The patent pain felt by some process method inventors might not be psychosomatic. In Cybersource Corp. v. Retail Decisions, Inc., the Federal Circuit held that an invention is not patent-eligible under § 101 if it claims a method that can be entirely performed in the human mind. Those kind of mental processes are a sub-category of abstract ideas and abstract ideas have long been one of the exceptions to § 101's broad grant of patent eligibility. Adding a computer to the process does not help. The Cybersource court also held that if the method used on the computer can be done as a mental calculation-or by using a pen and paper-having a computer perform the process will not make the otherwise unpatentable method patentable. As a result, some inventors may find that their patents are really just all in their head.

The patent at issue in Cybersource claimed a method of detecting fraudulent credit card transactions on the Internet. The patent claimed to cover any method for relating credit card transaction information to a particular Internet address. The patent also included a "Beauregard claim" reciting a computer readable medium to perform the claimed method. Patent holder Cybersource sued Retail Decisions alleging infringement of its patent. After the Federal Circuit decided In re Bilski, Retail Decisions moved for summary judgment on validity. The district court granted the motion, finding the claimed method was "an unpatentable mental process for collecting data and weighing values." Cybersource appealed.

The Federal Circuit stayed the appeal in anticipation of the Supreme Court's Bilski decision-and then used the Supreme Court's opinion to affirm the district court.
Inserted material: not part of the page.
Y3AuAl3Si2 (10-10) surface (space group No. 189), 12.0 Å slab by HSE06 hybrid DFT => work function 2.8 eV
RuIr2Co (110) surface (space group No. 123), 3.8 Å slab by HISS (remark: doubtful) => work function 4.9 eV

The Cybersource court first reviewed Cybersource's patent under the machine-or-transformation test approved by Bilski. The court found that the patent failed both prongs of the test. The claims of the patent only required that certain data be obtained and compared. The court said that the "mere collection and organization of data" was insufficient to meet the transformation prong of the test. It also held that the plain language of the claimed process did not require the use of "a particular machine, or even a machine at all."  

Cybersource had no success arguing that the patent's reliance on the Internet qualified as the use of a machine. Whether or not it is a machine, the court found that the Internet could not perform the fraud verification steps of the method. At best, the Internet offered a source for gathering the data needed to perform the method, but data gathering alone cannot make an invalid claim valid.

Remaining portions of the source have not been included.